**Check your understanding:**
1. List the full names of all the authors given in the abstract page on the liquid-crystalline diblock copolymer, without the superscript letters.
2. According to the abstract page on the liquid-crystalline diblock copolymer, from what value to what value did the radius of the PEO cylinder evaluated by SAXS profile fitting increase?

**Source text:**
§ §
Effect of lithium trifluoromethanesulfonate on the phase diagram of a liquid-crystalline amphiphilic diblock copolymer

Yamada, T.; Li, J.; Koyanagi, C.; Iyoda, T.; Yoshida, H.

doi:10.1107/S0021889807013453

conference papers

JOURNAL OF
APPLIED
CRYSTALLOGRAPHY

ISSN: 1600-5767

Volume 40| Part s1| April 2007| Pages s585-s589

doi:10.1107/S0021889807013453

Effect of lithium trifluoromethanesulfonate on the phase diagram of a liquid-crystalline amphiphilic diblock copolymer

Takeshi Yamada,^a Jingze Li,^b,^c Chinami Koyanagi,^c Tomokazu Iyoda ^b,^c and Hirohisa Yoshida ^d,^c ^*

^aGraduate School of Engineering, Tokyo Metropolitan University, Japan, ^bChemical Resources Laboratory, Tokyo Institute of Technology, Japan, ^cCREST-JST, Japan, and ^dFaculty of Urban Environmental Science, Tokyo Metropolitan University, Japan
^*Correspondence e-mail: yoshida-hirohisa@c.metro-u.ac.jp

(Received 14 August 2006; accepted 21 March 2007; online 14 April 2007)

Phase transitions and nanometre-scale ordered structures of a binary system of a liquid-crystalline amphiphilic diblock copolymer, poly(ethylene oxide)-b-poly{11-[4-(4-butylphenylazo)phenoxy]undecyl methacrylate} [PEO_m-b-PMA(Az)_n, where m and n are the degrees of polymerization of the PEO and PMA(Az) domains, respectively], and lithium trifluoromethanesulfonate (LiCF₃SO₃) were investigated by differential scanning calorimetry and small-angle X-ray scattering (SAXS). PEO₁₁₄-b-PMA(Az)₅₁ formed a highly ordered hexagonally packed PEO cylinder structure in the temperature range below 393 K and transformed to a body-centred-cubic structure in the isotropic state above 393 K. The PEO₁₁₄-b-PMA(Az)₅₁/LiCF₃SO₃ systems with various LiCF₃SO₃ concentrations (molar ratio 0 < LiCF₃SO₃/EO = f_Li < 1) formed the hexagonally packed cylinder structure at room temperature. From the effects of LiCF₃SO₃ concentration on the phase transitions, the size and the order of the hexagonally packed cylinder structure, it was found that PEO₁₁₄-b-PMA(Az)₅₁ and LiCF₃SO₃ formed a complex efficiently at a molar equivalent of three ethylene oxide repeating units per LiCF₃SO₃ unit. The ordering of the hexagonally packed cylinder structure decreased with increasing LiCF₃SO₃ concentration and the radius of the PEO cylinder evaluated by SAXS profile fitting increased from 2.7 to 8.3 nm. For the PEO₁₁₄-b-PMA(Az)₅₁/LiCF₃SO₃ system with f_Li = 1, the hexagonally packed cylinder structure remained even in the isotropic state because the PEO volume fraction (ϕ_PEO) increased from ϕ_PEO = 0.06 (f_Li = 0) to ϕ_PEO = 0.23 (f_Li = 1) on the formation of the LiCF₃SO₃/PEO complex.
§ §
**Information supplied:**
Cl 8.278 4.465 11.845
Br 5.179 1.892 12.105
Cl 2.592 7.063 12.086
K 5.323 5.355 12.556
K -0.079 5.258 12.743
Br 10.235 8.381 12.932
Pb 8.069 1.831 13.073
Sn 2.528 1.889 13.133
Sn 1.719 9.357 13.059
Pb 7.364 9.419 13.137
Br 4.558 10.285 13.132
K 3.467 13.359 13.422
K 9.533 13.683 13.445
Br 10.84 2.101 14.076
Cl 6.452 14.085 14.129
Cl 3.074 4.107 14.458
Cl 6.574 7.184 14.706
Cl 0.45 11.73 14.663
Cl 3.061 8.038 7.892
Br -1.148 12.919 8.335
Cl 3.298 0.71 8.364
Cl 7.201 10.453 8.373
Cl 8.788 2.987 8.543
K 6.225 1.304 9.107
K 0.363 1.413 9.232
Br 5.346 4.455 9.298
Pb 1.698 13.106 9.317
Sn 7.997 5.29 9.361
Pb 2.507 5.991 9.409
Sn 7.501 12.782 9.37
Br -0.314 6.391 9.478
K 9.858 9.446 9.681
K 4.585 9.704 9.862
Br 4.514 13.087 10.3
Cl 1.486 10.33 10.468
Cl 6.729 7.689 10.923
Cl 9.389 0.308 11.029
Cl 1.734 3.507 10.986
Cl 7.027 3.559 15.073
Cl 3.378 0.411 15.239
Cl 7.823 10.951 15.404
Cl 2.126 8.201 15.554
Br 10.268 5.75 15.955
K 10.312 9.196 16.25
K 4.953 9.246 16.526
Br 3.804 12.259 16.568
Pb 1.968 5.455 16.661
Sn 6.699 13.412 16.702
Br 9.361 14.281 16.749
K 4.755 2.508 16.916
Sn 7.408 5.952 16.87
Pb 0.999 12.905 17.029
K 9.941 2.531 17.094
Cl 7.359 0.847 17.475
Cl 1.702 3.052 17.823
Br 4.646 5.89 17.805
Cl 7.72 8.24 17.87
Cl 0.508 10.732 18.377

A (11-2) slab (12 Br, 24 Cl, 12 K, 6 Pb and 6 Sn atoms), relaxed in r2SCAN+rVV10 with the first 20 atoms held:
60
Lattice="10.7442 0 0 1.542 15.3082 0 0 0 26.6556" pbc="T T F"
Cl 8.24 8.158 11.617
Br 4.982 11.271 11.819
Br 2.569 3.711 11.877
Cl 8.024 1.032 12.153
Cl 1.607 13.443 12.308
K 0.181 1.728 12.92
K 5.367 2.216 13.09
Sn 4.561 13.721 13.317
Pb 9.838 13.738 13.349
Pb 9.202 6.035 13.366
Sn 3.757 6.101 13.431
K 2.089 10.269 13.448
Cl 6.656 5.057 13.613
Cl 1.343 7.161 13.57
K 7.427 10.295 13.749
Cl 6.965 13.49 14.382
Br 4.818 8.442 14.646
Cl 10.206 11.275 14.719
Br 2.683 0.937 14.878
Cl 10.306 3.979 15.038
Cl 2.843 4.686 8.184
Br 9.313 6.975 8.218
Cl 3.685 12.347 8.349
Br 9.142 14.742 8.446
Cl 6.789 9.899 8.53
Pb 3.133 2.401 9.426
Sn 9.147 9.38 9.434
K 11.669 12.992 9.43
K 6.5 13.115 9.361
Pb 3.997 9.904 9.459
Sn 8.488 1.75 9.609
Cl 0.173 0.853 9.842
Cl 5.708 3.001 9.987
K 6.727 5.87 9.957
K 1.289 6.412 10.14
Cl 1.413 9.785 10.412
Br 9.594 4.308 11.026
Cl 4.211 7.362 10.95
Br 8.885 11.938 11.199
Cl 4.05 0.01 11.282
Cl 3.729 12.127 15.41
Br 9.409 0.132 15.496
Br 8.685 7.835 15.653
Cl 3.369 4.837 15.814
Cl 6.061 2.171 16.25
K 6.325 5.713 16.686
Cl 1.807 9.383 16.697
K 0.94 6.449 16.801
Cl 7.319 11.181 16.99
Sn 9.199 2.791 17.133
K 8.021 14.363 17.129
Pb 4.413 9.728 17.203
Sn 9.774 10.4 17.214
Pb 3.543 2.207 17.283
K 2.569 14.246 17.306
Cl 0.675 2.068 18.157
Br 10.573 12.744 18.342
Cl 4.452 7.381 18.399
Cl 5.347 15.076 18.376
Br 9.147 5.161 18.461

A (-111) slab (12 Br, 24 Cl, 12 K, 6 Pb and 6 Sn atoms), relaxed in r2SCAN+rVV10 with the first 25 atoms held:
60
Lattice="11.2452 0 0 4.8953 11.7636 0 0 0 30.5548" pbc="T T F"
Sn 8.036 5.907 12.367
Pb 13.681 5.941 12.461
Cl 7.172 10.864 12.551
Br 10.874 6.763 12.733
Cl 1.646 3.321 13.233
Br 5.179 1.509 13.847
K 9.784 9.582 13.992
K 4.605 9.882 14.117
Cl 8.278 4.03 14.423
Cl 6.767 7.642 14.647
Pb 8.069 1.142 14.744
Sn 2.528 1.177 14.82
Cl 12.769 10.045 14.894
K 5.323 4.645 15.382
K 11.166 4.494 15.528
Cl 13.837 6.414 15.483
Br 10.84 1.077 15.781
Cl 8.385 10.872 16.414
Br 10.235 7.393 16.707
Cl 3.074 2.855 16.785
Sn 12.965 8.276 17.138
Pb 7.364 8.31 17.232
Cl 7.205 1.47 17.322
Br 4.558 9.133 17.504
Cl 6.574 5.691 18.004
Cl 13.319 8.571 8.2
Br 5.141 10.851 9
K 4.69 7.202 9.31
K 10.809 7.171 9.518
Sn 13.688 10.569 9.832
Cl 13.153 5.208 9.932
Cl 3.47 1.602 9.962
Cl 7.734 7.649 10.045
Pb 8.006 10.714 10.022
K 11.654 2.32 10.624
Cl 8.889 4.179 10.62
K 6.471 2.008 10.933
Br 10.819 10.305 10.935
Cl 14.432 8.767 11.531
Br 5.308 4.999 11.849
Cl 9.339 0.628 12.063
Br 10.143 3.822 18.742
K 9.74 0.187 18.848
K 4.822 0.446 18.937
Cl 13.29 6.237 19.102
Pb 1.917 3.488 19.301
Cl 11.78 9.915 19.481
Cl 1.656 0.481 19.715
Sn 7.476 3.471 19.821
K 10.203 6.946 20.199
Cl 7.541 8.842 20.311
K 4.988 6.74 20.463
Br 4.355 3.442 20.697
Cl 8.334 1.464 21.272
Br 15.169 9.704 21.305
Cl 7.83 5.303 21.511
Sn 6.854 10.773 21.821
Pb 12.41 10.252 22.092
Br 9.474 11.486 22.11
Cl 11.874 7.746 22.566

A (210) slab (16 Br, 32 Cl, 16 K, 8 Pb and 8 Sn atoms), relaxed in r2SCAN+rVV10 with the first 36 atoms held:
80
Lattice="10.5361 0 0 -0.1187 17.7412 0 0 0 29.1575" pbc="T T F"
Cl 7.731 15.626 12.09
Br 5.817 5.836 12.272
Br 9.903 5.989 12.285
K 7.764 8.468 12.337
Cl 7.822 11.547 12.269
Cl 4.224 14.16 12.556
Cl 0.459 13.549 12.784
Sn 5.137 16.626 12.78
Pb 10.349 16.585 12.778
Cl 5.776 1.974 12.862
Cl 9.596 1.424 13.06
K 2.528 7.033 13.161
Br 0.583 9.726 13.278
Br 4.581 9.563 13.355
Cl 2.532 17.41 13.418
Cl 2.516 3.962 13.596
Pb 5.198 4.064 14.531
K 7.928 13.598 14.533
Sn 10.419 3.983 14.576
K 2.684 12.173 14.625
Cl 7.759 8.084 15.466
Cl 7.85 4.005 15.646
Br 5.726 16.036 15.648
K 7.792 0.926 15.714
Br 9.812 16.188 15.661
Cl 4.252 6.618 15.932
Cl 0.487 6.008 16.16
Pb 10.376 9.043 16.154
Sn 5.165 9.084 16.156
Cl 5.685 12.173 16.239
Cl 9.505 11.624 16.436
K 2.437 17.233 16.538
Br 4.609 2.022 16.732
Br 0.611 2.184 16.654
Cl 2.56 9.869 16.794
Cl 2.425 14.162 16.972
Sn 0.093 1.436 8.025
K 8.019 11.008 8.328
Cl 8.231 1.064 8.47
Br 5.646 13.168 8.653
Cl 7.956 5.335 8.883
Br 10.02 13.542 8.885
K 7.576 15.726 9.096
Cl 4.819 3.606 9.417
Sn 5.228 6.078 9.516
Pb 10.461 6.263 9.512
Cl 9.686 8.81 9.666
Br 0.674 17.232 9.729
Cl 5.954 9.319 9.81
K 2.658 14.478 9.764
Cl 0.383 3.127 9.856
Br 4.666 17.085 10.008
Cl 2.721 6.631 10.202
Cl 2.484 11.448 10.31
K 7.801 3.034 10.893
Sn -0.048 11.593 11.13
Pb 5.216 11.599 11.098
K 3 1.917 11.264
K 8.165 6.119 17.874
Pb 5.16 14.223 17.926
Sn 10.277 14.214 18.001
K 2.354 4.977 18.34
Cl 7.722 0.871 18.706
Br 9.92 8.668 19.027
Cl 7.771 14.397 19.002
Cl 5.497 4.869 19.145
K 7.842 11.281 19.118
Cl 0.524 16.44 19.224
Cl 4.297 16.951 19.238
Br 5.872 8.601 19.285
Sn 5.237 1.648 19.397
Pb 10.407 1.769 19.416
Cl 9.94 4.358 19.65
K 2.318 10.054 19.797
Cl 2.556 2.34 19.99
Br 4.647 12.34 20.237
Br 0.304 12.621 20.284
Cl 2.76 7.002 20.722
K 2.599 14.791 20.707
Pb 5.269 6.601 21.074

A (10-1) slab (8 Br, 16 Cl, 8 K, 4 Pb and 4 Sn atoms), relaxed in r2SCAN+rVV10 with the first 16 atoms held:
40
Lattice="8.263 0 0 0.3687 12.7362 0 0 0 27.4397" pbc="T T F"
Br 3.218 10.669 12.051
K 5.441 8.285 12.228
Cl 2.245 4.062 12.251
K 7.923 2.243 12.379
Br 6.026 4.986 13.019
Cl 6.958 11.041 13.19
Sn 4.802 12.488 13.663
Sn 0.531 6.127 13.777
Br 3.025 7.38 14.322
Cl 1.649 0.948 14.461
K 1.349 10.38 14.956
K 3.777 3.838 15.105
Br 6.146 1.585 15.285
Cl 7.596 7.92 15.3
Cl 4.338 10.861 15.887
Cl 0.94 4.574 16.05
Br 2.562 3.756 7.919
Sn 0.268 2.447 8.09
Cl 1.882 9.838 8.517
K 1.241 6.832 9.056
Br 6.343 9.688 9.142
K 4.097 11.904 9.26
Cl 7.593 4.152 9.664
Cl 1.138 0.954 9.912
Cl 4.108 6.627 10.015
Pb 0.309 10.622 10.543
Pb 4.446 4.097 10.694
Cl 5.255 1.086 11.23
Cl 0.307 8.089 11.67
Pb 0.375 1.666 16.762
Pb 4.704 8.233 16.841
Cl 5.495 5.125 17.468
Cl 0.51 11.867 17.504
K 8.303 6.78 18.042
Br 3.342 2.029 18.068
Cl 2.461 8.481 18.14
K 5.854 12.149 18.246
Br 6.218 9.02 19.115
Cl 6.771 2.279 19.35
Sn 4.787 3.779 19.473

A (11-1) slab (12 Br, 24 Cl, 12 K, 6 Pb and 6 Sn atoms), relaxed in r2SCAN+rVV10 with the first 27 atoms held:
60
Lattice="10.7442 0 0 -4.5565 11.8989 0 0 0 31.1282" pbc="T T F"
K 5.367 0.331 12.195
Cl 8.24 6.43 12.717
Br -1.873 10.442 13.475
Cl 6.656 2.852 13.606
Pb 9.202 3.857 13.687
Sn 3.757 3.899 13.77
Br 4.982 9.313 13.912
Cl 1.343 4.857 14.244
Cl -0.438 1.372 14.607
K 2.089 7.838 15.13
Cl 1.607 11.211 15.076
K 7.427 7.766 15.424
Br 4.818 5.723 15.675
Cl 3.379 2.104 15.863
Sn 4.561 11.148 16.119
Pb -0.906 11.155 16.156
Br 8.667 4.729 16.465
Cl -0.538 8.381 16.657
K 6.279 2.515 16.813
K 0.721 2.923 17.132
Cl -3.779 10.587 17.054
Cl 3.594 9.022 17.653
Br 8.782 1.135 18.412
Cl 2.01 5.443 18.543
Pb 4.556 6.449 18.624
Sn -0.889 6.49 18.706
Br 4.893 0.005 18.849
Cl 2.965 4.39 8.404
Cl 0.315 0.524 8.835
Sn 8.649 1.278 8.884
Pb 3.353 1.843 8.854
Br -1.012 6.84 8.955
Cl -0.307 10.787 9.719
Cl 5.826 2.421 9.771
Cl 6.209 8.7 10.144
K 6.747 5.475 10.157
Br 9.342 3.242 10.592
K 1.205 5.28 10.725
Sn -1.406 8.682 10.908
Cl 3.599 11.656 10.896
Pb 3.829 8.666 11.285
Br 2.464 2.182 11.544
Cl 4.096 5.992 11.835
K -4.242 11.721 11.887
Cl 0.954 8.15 12.111
Cl 7.396 7.4 19.133
Cl 5.425 3.704 19.652
K -2.504 10.43 19.906
Cl 1.524 1.973 20.061
K 2.691 10.204 20.381
Br -0.048 8.234 20.719
Cl -1.271 4.635 20.862
Pb 9.737 1.603 21.058
Sn 4.52 1.863 21.265
Br 4.079 7.358 21.311
Cl 5.605 10.884 21.355
K 1.72 5.17 21.566
K 6.738 5.572 21.831
Cl 6.907 1.171 21.974
Br 4.301 3.835 23.191

A (111) slab (12 Br, 24 Cl, 12 K, 6 Pb and 6 Sn atoms), relaxed in r2SCAN+rVV10 with the first 26 atoms held:
60
Lattice="10.7442 0 0 4.7349 11.9412 0 0 0 31.039" pbc="T T F"
Br 2.658 6.193 12.321
Pb 3.739 0.745 12.541
Sn 9.207 0.772 12.516
Cl 5.602 11.624 12.577
Br 9.553 7.405 12.699
Cl 10.395 3.216 13.42
Cl 6.745 4.876 14.081
K 6.824 9.045 14.142
K 12.162 8.761 14.248
Cl 3.468 2.589 14.732
Br 9.717 10.881 14.676
Sn 3.846 5.33 15.038
Pb 9.291 5.375 14.958
Cl 4.197 8.087 15.449
Br 13.606 11.878 15.364
K 6.368 2.035 15.606
K 0.81 2.001 16.122
Cl 12.176 5.477 16.097
Cl 8.329 7.624 16.539
Cl 6.342 10.987 16.9
Br 8.757 3.568 17.24
Sn 9.296 10.089 17.435
Cl 11.7 9 17.496
Pb 14.573 10.062 17.46
Br 4.907 4.78 17.618
Cl 5.749 0.592 18.34
Br 14.177 10.122 7.978
Cl 11.365 7.352 9.246
K 11.602 11.727 9.443
K 6.019 11.524 9.495
Br 9.581 1.64 9.892
Cl 8.178 5.163 10.005
Pb 13.873 8.083 9.955
Sn 8.514 7.679 10.136
Br 3.015 2.498 10.299
Cl 8.869 10.734 10.52
K 11.143 4.475 10.685
Cl 6.071 7.947 11.188
K 5.46 4.595 11.318
Cl 13.035 10.056 11.608
Cl 6.304 1.65 12.109
Cl 1.795 2.405 18.983
K 12.989 6.443 19.039
K 7.301 6.198 19.205
Cl 9.493 0.255 19.498
Sn 9.734 2.883 19.844
Br 4.961 8.369 19.776
Pb 4.406 2.817 20.052
Cl 10.202 5.817 20.237
Br 8.896 9.316 20.353
K 6.449 11.478 20.411
Cl 7.334 3.063 20.774
K 11.532 11.578 21.023
Cl 3.638 5.057 21.369
Cl 12.363 8.61 21.539
Br 4.047 0.953 22.155
Pb 9.973 7.569 22.217
Cl 7.099 6.624 22.319
Sn 4.79 7.76 22.507
Cl 5.756 10.013 23.003

A (01-1) slab (8 Br, 16 Cl, 8 K, 4 Pb and 4 Sn atoms), relaxed in r2SCAN+rVV10 with the first 14 atoms held:
40
Lattice="7.2573 0 0 -0.2877 13.4086 0 0 0 29.5835" pbc="T T F"
Cl 5.973 6.048 12.322
Pb 3.725 4.17 13.22
Pb -0.152 10.856 13.318
Cl 1.402 2.91 13.928
K 3.653 0.063 14.266
Cl 2.841 6.443 14.681
Br 2.39 10.384 14.757
Cl 5.994 8.614 15.153
K -0.074 5.649 15.318
Cl 6.137 12.531 15.439
Br 5.03 2.959 15.709
Sn 0.198 1.577 16.496
Sn 3.784 8.302 16.564
Br 2.646 0.111 17.381
K 3.343 4.752 8.286
Br 2.016 1.806 8.649
Cl 6.215 4.38 8.965
Br 4.438 7.766 9.166
Sn 6.842 6.771 9.948
Sn 3.043 13.257 10.079
K 0.145 2.612 11.141
Br 2.15 5.272 11.127
Cl 0.633 9.097 11.366
Cl 4.427 1.671 11.569
Cl 1.153 13.147 11.828
Br 4.601 11.393 11.858
K 3.505 8.317 12.263
K 0.195 10.614 17.514
Cl 1.194 7.706 17.762
Cl 1.127 3.963 17.931
Br 5.079 6.078 18.165
Cl 4.552 10.074 18.47
Cl 6.197 0.761 18.604
K 4.07 3.07 18.869
Pb 0.187 5.838 19.648
Pb 3.435 12.422 19.802
Cl 0.986 11.6 20.406
Cl 6.231 3.831 21.025
Cl 3.304 1.316 21.243
K 0.293 1.102 21.289

A (01-2) slab (12 Br, 24 Cl, 12 K, 6 Pb and 6 Sn atoms), relaxed in r2SCAN+rVV10 with the first 22 atoms held:
60
Lattice="7.2573 0 0 -0.6672 19.6175 0 0 0 28.6478" pbc="T T F"
Cl 5.902 0.748 12.002
Br 2.299 2.55 12.213
K 3.274 5.626 12.77
Cl 5.593 11.917 12.915
Cl 0.343 15.101 12.86
Pb 3.346 9.848 13.141
Sn 3.025 19.605 13.231
Cl 1.022 8.425 13.393
Cl 6.045 4.351 13.566
K 3.182 14.039 13.626
Br 4.293 17.157 13.924
K 0.316 1.896 14.892
Cl 0.684 18.524 14.927
Br 4.65 7.883 15.089
Cl 2.461 11.51 15.271
Sn -0.181 6.318 15.375
Pb -0.532 16.126 15.444
Cl 4.717 1.058 15.586
K 6.804 10.55 15.61
Br 2.266 4.642 15.726
Cl 5.614 13.403 16.435
Br 2.011 15.204 16.646
Br 1.671 9.154 8.067
K 2.919 12.155 8.426
Cl 0.806 14.409 8.568
Cl 4.801 18.392 8.568
Cl 0.652 2.001 8.696
Sn 3.007 6.848 8.703
Pb 2.718 16.733 8.691
Cl 5.767 11.366 9.146
K 3.634 1.301 9.331
Br 4.532 4.38 9.666
Cl 1.103 6.077 10.246
Br 4.1 14.963 10.357
K -0.226 9.023 10.652
Sn 6.695 13.22 10.732
Cl 1.883 18.252 10.726
Pb 7.071 3.352 10.793
Cl 4.077 7.978 10.772
K 6.213 17.467 11.208
Br 1.81 11.68 11.367
Cl 5.887 4.769 17.223
K 3.005 18.26 17.207
Cl 0.712 8.136 17.532
Pb 3.669 2.874 17.771
Sn 3.396 12.749 17.883
Cl 1.466 0.874 18.056
K 3.626 6.949 18.099
Cl 5.912 17.455 18.109
Br 4.708 10.052 18.481
Cl 0.847 11.756 18.899
K -0.169 14.599 19.184
Br 5.256 1.426 19.667
Cl 2.691 4.49 19.711
Pb -0.227 9.265 19.805
Cl 4.168 14.038 19.929
Sn -0.26 18.985 19.876
Br 1.8 17.282 20.044
K 6.936 4.238 20.076
Cl 5.702 6.965 20.442

A (101) slab (8 Br, 16 Cl, 8 K, 4 Pb and 4 Sn atoms), relaxed in r2SCAN+rVV10 with the first 14 atoms held:
40
Lattice="8.263 0 0 -0.2979 12.8422 0 0 0 26.8914" pbc="T T F"
Pb 4.19 8.712 11.431
Pb 0.124 2.266 11.546
Cl 1.947 7.258 12.026
Br 2.885 1.11 12.177
K 3.479 4.513 12.836
Cl 6.625 0.179 12.932
K 0.717 11.135 12.946
Br 5.728 6.871 13.164
Cl 3.707 10.438 13.728
Cl 0.642 3.893 13.861
Sn 4.469 0.254 14.453
Sn 0.233 6.571 14.499
Cl 5.108 2.98 15.058
Cl -0.139 9.256 15.241
Cl 3.462 1.658 8.126
Cl 0.778 7.953 8.105
Sn 3.813 4.083 8.496
Sn 0.159 10.317 8.479
Cl 4.678 6.928 9.435
Cl 8.192 0.464 9.577
Br 2.412 10.758 9.93
K 5.207 0.081 10.046
Cl 1.755 4.194 10.099
K 7.616 6.519 10.343
Br 5.698 3.529 10.504
Cl 7.105 9.787 10.635
Br 2.756 6.448 15.844
Cl 1.492 12.731 15.896
K 5.009 8.853 16.098
K 8.078 2.275 16.343
Cl 7.328 5.566 16.65
Br 5.834 12.096 16.676
Pb 4.626 4.356 17.353
Pb 0.125 10.654 17.558
Cl 2.284 3.199 18.121
K 3.64 0.32 18.399
Br 2.701 9.652 18.454
K 1.07 6.694 18.636
Cl 6.96 8.64 18.672
Br 6.042 2.5 18.937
§ §
**Replies:**
1.
Takeshi Yamada
Jingze Li
Chinami Koyanagi
Tomokazu Iyoda
Hirohisa Yoshida

2. From 2.7 to 8.3 nm.